Sunday, October 11, 2020

"The Social Dilemma," Marshall McLuhan, And Bucky Fuller's Observation Concerning "Utopia Or Oblivion" Re: Humainologie Creative Dialogue Team Practice

 

Dear Arthur,

I just finished watching "The Social Dilemma."

What a revelation! 

When I was at the University of Toronto, Marshall McLuhan's office was next door to my mentor, Rev. J. Edgar Bruns, a beyond-brilliant philologist who wrote "The Christian Buddhism Of St. John: New Insights Into The Fourth Gospel" and "God As Woman, Woman As God." 

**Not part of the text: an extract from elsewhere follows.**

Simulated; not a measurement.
{"series": "On surfaces of HfO₂ that end in a halide, a metal atom takes 2 OCH₃ in exchange for the surface's halide", "what_changes": "the face or the site", "about": "These values are gathered from the members' own records, and the series may have further members that aren't given here. A pair of members is compared in the methods that have both. The methods disagree on it if two put it in opposite orders, each by more than any stated margin, and it's otherwise too close to tell if one is within that margin. Signs are counted likewise. A percentage is null where the mean size is within the margin. Agreement between methods doesn't show that they're right.", "quantities": [{"quantity": "the energy to take up the last ligand from its acid, in eV", "methods_and_checks": ["A model of a step in thermal atomic layer etching. Materials and reagents are varied systematically, so this pair needn't be a known or workable etch. Each value is the energy of its equation's right side less the left, so a large positive one is a very unfavourable step. What isn't in square brackets is a gas. Each gas is the one written molecule, though some would condense or form dimers, as those of Al and Ga do strongly. Plane-wave PAW DFT, with no zero-point terms. Learned potentials proposed the structures, r²SCAN+rVV10 converged them, and any other method is a single point on those. RPBE has no dispersion term, so can put a state that dispersion binds, as it does a large adsorbed molecule, far too high. This sort missed our check against the temperatures at which chlorosilanes and TiCl₄ begin to etch fluoride powders, which tests only an order. Over 17 cases, the energy of an atom's whole removal from one flat face in r²SCAN+rVV10 put 28 of 38 like pairs (74%) in the measured order, where the mark was 75% and chance gives 50%. Those cases rest on seven slabs, and no other ligand or sort of surface was tested. With two or more ligands on the atom, one search alone can miss a far lower form. On matching slabs of Hf and Zr compounds, its summed uptakes agreed within about 0.2 eV for one ligand, but with more they differed by 0.6 to 1.5 eV in 10 of 38 pairs. With a deeper search on both, 10 of 64 pairs still differed by 0.5 to 3.0 eV."], "members": [{"member": "amorphous HfO₂ with 6.7 F per nm²", "note": "[Hf with 1 OCH₃] + CH₃OH → [Hf with 2 OCH₃] + HF. The whole face can rebuild to a lower form. Its own record lists a doubt.", "r²SCAN+rVV10": 0.06, "HSE06-D3(BJ)": 0.0, "rev-vdW-DF2": 0.04, "RPBE": 0.4, "ωB97M-V": 0.01}, {"member": "chlorinated monoclinic HfO₂(-111), with 9.2 Cl per nm²", "note": "[Hf with 1 OCH₃] + CH₃OH → [Hf with 2 OCH₃] + HCl. With no ligand, this Hf can also come out onto the surface as HfCl₄, while O and Cl change sites, at no cost in r²SCAN+rVV10 (-0.04 eV). A first uptake in which it has moved includes that, and the other methods, which didn't calculate that bare form, probably differ mostly over it. Its own record lists a doubt.", "r²SCAN+rVV10": -0.34, "HSE06-D3(BJ)": -0.21, "rev-vdW-DF2": -0.32, "RPBE": -0.05, "ωB97M-V": -0.38}, {"member": "fluorinated monoclinic HfO₂(-111), with 18.3 F per nm²", "note": "[Hf with 1 OCH₃] + CH₃OH → [Hf with 2 OCH₃] + HF. It starts from a rebuilt surface, 0.97 eV below the prepared one in r²SCAN+rVV10, in which the Hf atom has already come out onto the surface, 6.3 Å from its site, and has 6 F as neighbours. That surface has many forms, so this may be off by a few tenths of an eV. With 1 OCH₃, the Hf atom has sunk back towards the slab, which undoes part of the rebuilding. With 2 OCH₃, the Hf atom has sunk back towards the slab, which undoes part of the rebuilding. The whole face can rebuild to a lower form. Its own record lists a doubt.", "r²SCAN+rVV10": 0.17, "HSE06-D3(BJ)": 0.15, "rev-vdW-DF2": 0.2, "RPBE": 0.71, "ωB97M-V": 0.14}], "agreement": {"margin": 0.03, "all methods but RPBE": {"on_each_member's_sign": {"agree": 2, "disagree": 0, "too_close_to_tell": 1}, "on_each_pair's_order": {"agree": 3, "disagree": 0}}, "all methods": {"on_each_member's_sign": {"agree": 2, "disagree": 0, "too_close_to_tell": 1}, "on_each_pair's_order": {"agree": 3, "disagree": 0}}, "HSE06-D3(BJ) against r²SCAN+rVV10": {"on_each_member's_sign": {"agree": 2, "disagree": 0, "too_close_to_tell": 1}, "on_each_pair's_order": {"agree": 3, "disagree": 0}, "mean_difference": 0.0167, "mean_absolute_difference_as_percent_of_the_mean_size": 36.8, "mean_absolute_difference_in_changes_between_members_as_percent_of_their_mean_size": 37.3}, "rev-vdW-DF2 against r²SCAN+rVV10": {"on_each_member's_sign": {"agree": 3, "disagree": 0}, "on_each_pair's_order": {"agree": 3, "disagree": 0}, "mean_difference": 0.01, "mean_absolute_difference_as_percent_of_the_mean_size": 12.3, "mean_absolute_difference_in_changes_between_members_as_percent_of_their_mean_size": 9.8}, "ωB97M-V against r²SCAN+rVV10": {"on_each_member's_sign": {"agree": 2, "disagree": 0, "too_close_to_tell": 1}, "on_each_pair's_order": {"agree": 3, "disagree": 0}, "mean_difference": -0.04, "mean_absolute_difference_as_percent_of_the_mean_size": 21.1, "mean_absolute_difference_in_changes_between_members_as_percent_of_their_mean_size": 3.9}, "RPBE against r²SCAN+rVV10": {"on_each_member's_sign": {"agree": 3, "disagree": 0}, "on_each_pair's_order": {"agree": 3, "disagree": 0}, "mean_difference": 0.39, "mean_absolute_difference_as_percent_of_the_mean_size": 205.3, "mean_absolute_difference_in_changes_between_members_as_percent_of_their_mean_size": 49.0}}}, {"quantity": "the energy for the atom to leave with its ligands, in eV", "methods_and_checks": ["A model of a step in thermal atomic layer etching. Materials and reagents are varied systematically, so this pair needn't be a known or workable etch. Each value is the energy of its equation's right side less the left, so a large positive one is a very unfavourable step. What isn't in square brackets is a gas. Each gas is the one written molecule, though some would condense or form dimers, as those of Al and Ga do strongly. Plane-wave PAW DFT, with no zero-point terms. Learned potentials proposed the structures, r²SCAN+rVV10 converged them, and any other method is a single point on those. RPBE has no dispersion term, so can put a state that dispersion binds, as it does a large adsorbed molecule, far too high. This sort missed our check against the temperatures at which chlorosilanes and TiCl₄ begin to etch fluoride powders, which tests only an order. Over 17 cases, the energy of an atom's whole removal from one flat face in r²SCAN+rVV10 put 28 of 38 like pairs (74%) in the measured order, where the mark was 75% and chance gives 50%. Those cases rest on seven slabs, and no other ligand or sort of surface was tested. With two or more ligands on the atom, one search alone can miss a far lower form. On matching slabs of Hf and Zr compounds, its summed uptakes agreed within about 0.2 eV for one ligand, but with more they differed by 0.6 to 1.5 eV in 10 of 38 pairs. With a deeper search on both, 10 of 64 pairs still differed by 0.5 to 3.0 eV."], "members": [{"member": "amorphous HfO₂ with 6.7 F per nm²", "note": "[Hf with 2 OCH₃] → [vacancy] + HfF₂(OCH₃)₂. Around the vacancy, 1 of the surface's own O has changed site. That state's energy includes this, on which the methods can differ much. The whole face can rebuild to a lower form. Its own record lists a doubt.", "r²SCAN+rVV10": 5.02, "HSE06-D3(BJ)": 4.72, "rev-vdW-DF2": 4.1, "RPBE": 1.73, "ωB97M-V": 5.23}, {"member": "chlorinated monoclinic HfO₂(-111), with 9.2 Cl per nm²", "note": "[Hf with 2 OCH₃] → [vacancy] + HfCl₂(OCH₃)₂. Around the vacancy, 2 of the surface's own O have changed site. That state's energy includes this, on which the methods can differ much. With no ligand, this Hf can also come out onto the surface as HfCl₄, while O and Cl change sites, at no cost in r²SCAN+rVV10 (-0.04 eV). A first uptake in which it has moved includes that, and the other methods, which didn't calculate that bare form, probably differ mostly over it. Its own record lists a doubt.", "r²SCAN+rVV10": 2.68, "HSE06-D3(BJ)": 2.8, "rev-vdW-DF2": 1.81, "RPBE": -1.85, "ωB97M-V": 3.02}, {"member": "fluorinated monoclinic HfO₂(-111), with 18.3 F per nm²", "note": "[Hf with 2 OCH₃] → [vacancy] + HfF₂(OCH₃)₂. It starts from a rebuilt surface, 0.97 eV below the prepared one in r²SCAN+rVV10, in which the Hf atom has already come out onto the surface, 6.3 Å from its site, and has 6 F as neighbours. That surface has many forms, so this may be off by a few tenths of an eV. With 2 OCH₃, the Hf atom has sunk back towards the slab, which undoes part of the rebuilding. The whole face can rebuild to a lower form. Its own record lists a doubt.", "r²SCAN+rVV10": 3.48, "HSE06-D3(BJ)": 3.14, "rev-vdW-DF2": 2.55, "RPBE": -0.19, "ωB97M-V": 3.51}], "agreement": {"margin": 0.03, "all methods but RPBE": {"on_each_member's_sign": {"agree": 3, "disagree": 0}, "on_each_pair's_order": {"agree": 3, "disagree": 0}}, "all methods": {"on_each_member's_sign": {"agree": 1, "disagree": 2}, "on_each_pair's_order": {"agree": 3, "disagree": 0}}, "HSE06-D3(BJ) against r²SCAN+rVV10": {"on_each_member's_sign": {"agree": 3, "disagree": 0}, "on_each_pair's_order": {"agree": 3, "disagree": 0}, "mean_difference": -0.173, "mean_absolute_difference_as_percent_of_the_mean_size": 6.8, "mean_absolute_difference_in_changes_between_members_as_percent_of_their_mean_size": 19.7}, "rev-vdW-DF2 against r²SCAN+rVV10": {"on_each_member's_sign": {"agree": 3, "disagree": 0}, "on_each_pair's_order": {"agree": 3, "disagree": 0}, "mean_difference": -0.907, "mean_absolute_difference_as_percent_of_the_mean_size": 24.3, "mean_absolute_difference_in_changes_between_members_as_percent_of_their_mean_size": 2.6}, "ωB97M-V against r²SCAN+rVV10": {"on_each_member's_sign": {"agree": 3, "disagree": 0}, "on_each_pair's_order": {"agree": 3, "disagree": 0}, "mean_difference": 0.193, "mean_absolute_difference_as_percent_of_the_mean_size": 5.2, "mean_absolute_difference_in_changes_between_members_as_percent_of_their_mean_size": 13.2}, "RPBE against r²SCAN+rVV10": {"on_each_member's_sign": {"agree": 1, "disagree": 2}, "on_each_pair's_order": {"agree": 3, "disagree": 0}, "mean_difference": -3.83, "mean_absolute_difference_as_percent_of_the_mean_size": 102.8, "mean_absolute_difference_in_changes_between_members_as_percent_of_their_mean_size": 53.0}}}, {"quantity": "the energy of the whole removal from this site, in eV", "methods_and_checks": ["A model of a step in thermal atomic layer etching. Materials and reagents are varied systematically, so this pair needn't be a known or workable etch. Each value is the energy of its equation's right side less the left, so a large positive one is a very unfavourable step. What isn't in square brackets is a gas. Each gas is the one written molecule, though some would condense or form dimers, as those of Al and Ga do strongly. Plane-wave PAW DFT, with no zero-point terms. Learned potentials proposed the structures, r²SCAN+rVV10 converged them, and any other method is a single point on those. RPBE has no dispersion term, so can put a state that dispersion binds, as it does a large adsorbed molecule, far too high. This sort missed our check against the temperatures at which chlorosilanes and TiCl₄ begin to etch fluoride powders, which tests only an order. Over 17 cases, the energy of an atom's whole removal from one flat face in r²SCAN+rVV10 put 28 of 38 like pairs (74%) in the measured order, where the mark was 75% and chance gives 50%. Those cases rest on seven slabs, and no other ligand or sort of surface was tested. With two or more ligands on the atom, one search alone can miss a far lower form. On matching slabs of Hf and Zr compounds, its summed uptakes agreed within about 0.2 eV for one ligand, but with more they differed by 0.6 to 1.5 eV in 10 of 38 pairs. With a deeper search on both, 10 of 64 pairs still differed by 0.5 to 3.0 eV."], "members": [{"member": "amorphous HfO₂ with 6.7 F per nm²", "note": "[surface] + 2 CH₃OH → [vacancy] + HfF₂(OCH₃)₂ + 2 HF. Around the vacancy, 1 of the surface's own O has changed site. That state's energy includes this, on which the methods can differ much. The whole face can rebuild to a lower form. Its own record lists a doubt.", "r²SCAN+rVV10": 5.12, "HSE06-D3(BJ)": 4.69, "rev-vdW-DF2": 4.16, "RPBE": 2.43, "ωB97M-V": 5.24}, {"member": "chlorinated monoclinic HfO₂(-111), with 9.2 Cl per nm²", "note": "[surface] + 2 CH₃OH → [vacancy] + HfCl₂(OCH₃)₂ + 2 HCl. Around the vacancy, 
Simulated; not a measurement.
{"formula": "CsAuUS3", "space_group": "Cmcm", "property": "orbital make-up of the electronic states", "method": {"name": "r²SCAN+rVV10, with Löwdin's projections of the states", "program": "our DFT code", "known_error": "In our tests on 61 crystals, our DFT code and VASP agreed within 0.05 eV on a centre and 1 point on a share nine times in ten, but another choice of orbitals often changes a share by 10 to 60% of itself, and typically moves a centre by 0.1 eV, or by 0.3 for an early metal's d and 0.7 for a metal's p."}, "notes": ["Our DFT code projects the states on free atoms' orbitals, made orthogonal by Löwdin's method, and our own script averages over energy, so counts and shares are approximate.", "A shell's centre is the mean energy of the middle 80% of its filled states, over all its element's atoms, and its marks are the means around their 10% and 90% points. Its count includes its share of the bonds, so a formally empty shell has one too.", "Energies are from the valence-band top, and states are counted down to −12 eV, or −17 for Cs 5p, U 6d and S 3p. A shell may have gaps between its marks, so its centre is a mean and needn't be a level. Weight in a distant band can pull a mark far out, and the centre too.", "In reality the 5f states of U are much changed by spin–orbit coupling and by correlation, which are left out, so their figures are only a rough guide.", "The shares of the highest filled and the lowest empty state are means over any states that are degenerate with them. Those within 0.3 eV can differ, since a flatter band nearby can outweigh that state.", "The rest of the states lies in shells that aren't named, such as most elements' outer s, or in no orbital, as between the atoms. Most metals' empty p shells aren't projected on, so their neighbours' counts and shares take in part of that weight.", "The empty d shell of Cs isn't projected on, so the other atoms' shares take in part of that weight.", "The d shell of U is wide enough to take in part of the neighbours' states, so its weight in the filled states can be too high.", "These states are calculated without spin–orbit coupling, which would split Au 5d and Cs 5p.", "The remaining notes are on the crystal's structure and ground state.", "A partly filled 5f shell has several states in r²SCAN, and a calculation can end in one that is up to 0.1 eV per atom above the lowest, with another gap and another ranking of the magnetic orders.", "The ground state's moments on uranium are the spins alone, without the orbital moments that spin–orbit coupling brings. The real moments on uranium, and their order, may be quite different, or they may vanish.", "r²SCAN puts the filled 5f levels of uranium too high and the empty ones too low, so the real gap may be much wider than r²SCAN's.", "The ground state's two gaps alone don't show whether spin–orbit coupling has inverted the bands.", "With spin–orbit coupling a gap in r²SCAN+rVV10 is usually too narrow, unless the bands are inverted, so it needn't be nearer the real one than the gap without.", "r²SCAN+rVV10 can choose the wrong magnetic order, or give one to a crystal that really has none."], "caution": "The crystal's structure or ground state is in some doubt; see the notes after the results.", "structure": {"cell": {"a": 4.07, "b": 15.323, "c": 10.399}, "sites": [["Cs", "4c", 0, 0.2594, 0.25], ["Au", "4c", 0, 0.5535, 0.25], ["U", "4a", 0, 0, 0], ["S", "4c", 0, 0.946, 0.25], ["S", "8f", 0, 0.381, 0.5392]], "relaxed_in": "r²SCAN+rVV10", "starting_structure": "a calculated one from the Open Quantum Materials Database"}, "values": {"filled_shells": {"Cs 5p": {"electrons_per_atom": 6.0, "centre_eV": -8.78, "lower_mark_eV": -9.1, "upper_mark_eV": -8.2}, "Au 5d": {"electrons_per_atom": 9.5, "centre_eV": -4.34, "lower_mark_eV": -5.6, "upper_mark_eV": -1.7}, "U 6d": {"electrons_per_atom": 2.4, "centre_eV": null, "lower_mark_eV": null, "upper_mark_eV": -2.1}, "U 5f": {"electrons_per_atom": 2.9, "centre_eV": -0.77, "lower_mark_eV": -2.7, "upper_mark_eV": -0.1}, "S 3p": {"electrons_per_atom": 4.6, "centre_eV": -3.22, "lower_mark_eV": -5.5, "upper_mark_eV": -1.4}}, "shares_within_0.3_eV_of_the_valence_band_top_percent": {"U 5f": 89, "S 3p": 8, "U 6d": 1, "Au 5d": 1, "the rest": 1}, "shares_within_0.3_eV_of_the_conduction_band_bottom_percent": {"U 5f": 83, "S 3p": 6, "U 6d": 5, "Au 5d": 1, "the rest": 4}, "shares_of_the_highest_filled_state_percent": {"U 5f": 91, "S 3p": 7, "Au 5d": 1, "the rest": 1}, "shares_of_the_lowest_empty_state_percent": {"U 5f": 87, "S 3p": 5, "Au 5d": 3, "U 6d": 2, "the rest": 3}, "other_spins_edge_below_the_valence_band_top_eV": 0.9, "other_spins_edge_above_the_conduction_band_bottom_eV": 0.89, "top_and_bottom_have_opposite_spins": false}, "ground_state": {"method": "r²SCAN+rVV10", "program": "our DFT code", "energy_above_hull_meV_per_atom": 0, "magnetic_order": "ferromagnetic", "kind_of_order_is_decided_in_this_method": false}, "notes_on_the_results": {"notes": ["Part of U 6d lies far down, among the s bands, which pull its lower mark down to −13.2 eV, and can pull its centre too, which comes out at −5.04 eV, so neither is given as a value.", "The highest energy at which Cs 5p holds most of the states is −8.38 eV, and the next band begins 2.10 eV above that.", "The remaining notes are on the crystal's structure and ground state.", "The magnetic order is undecided, since the lowest states are too close to rank with confidence.", "The magnetic order is in doubt, since the runs that ranked the orders may have filled the orbitals differently."]}, "run_times": {"this_property": ["Our DFT code, r²SCAN+rVV10 single point with density of states (12 atoms, 192 k-points, 1,176-point k-mesh for the density of states, spin-polarised): 5.5 min on 16 vCPUs (Intel Xeon)."]}}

It was McLuhan who introduced me -- and the world -- to the inevitable (and differential) impact of technologies on "the quality of consciousness," focusing his analysis on how each technology, according to the impact of its structure (its "medium"), affected-and-biased our sensory ratios, thus "skewing" the quality of our "conscious field." Notably, it was McLuhan who introduced the term "re-tribalization," half a century before the phrase "tribal politics" came to dominate our political discussion.)

Your friend Jonathan Haidt has a small (but significant) part in this new Netflix documentary.

Here is how I described "The Social Dilemma" to a life-long friend - also a UT alum and NIOSH epidemiologist - with whom I've traipsed Mexico, Central- and South America.

Dear Paul,

Jim Sanfilipo strongly recommended I watch a new Netflix documentary called “The Social Dilemma.” 
https://en.wikipedia.org/wiki/The_Social_Dilemma

In the last year or two, I have tended to spread movie watching over two or three nights.

This is my second night watching “The Social Dilemma” and right now — about 10 minutes from the end — I’ve paused the film to re-read a Bucky Fuller quotation that is now featured on the screen:

“Whether it is to be utopia or oblivion will be a touch-and-go relay race right up to the final moment.” Buckminster Fuller

Buckminster "Bucky" Fuller: "The Most Idealistic Is The Realistically Most Practical"


I am eager to hear your analysis, but also understand that you may have other demands on your time.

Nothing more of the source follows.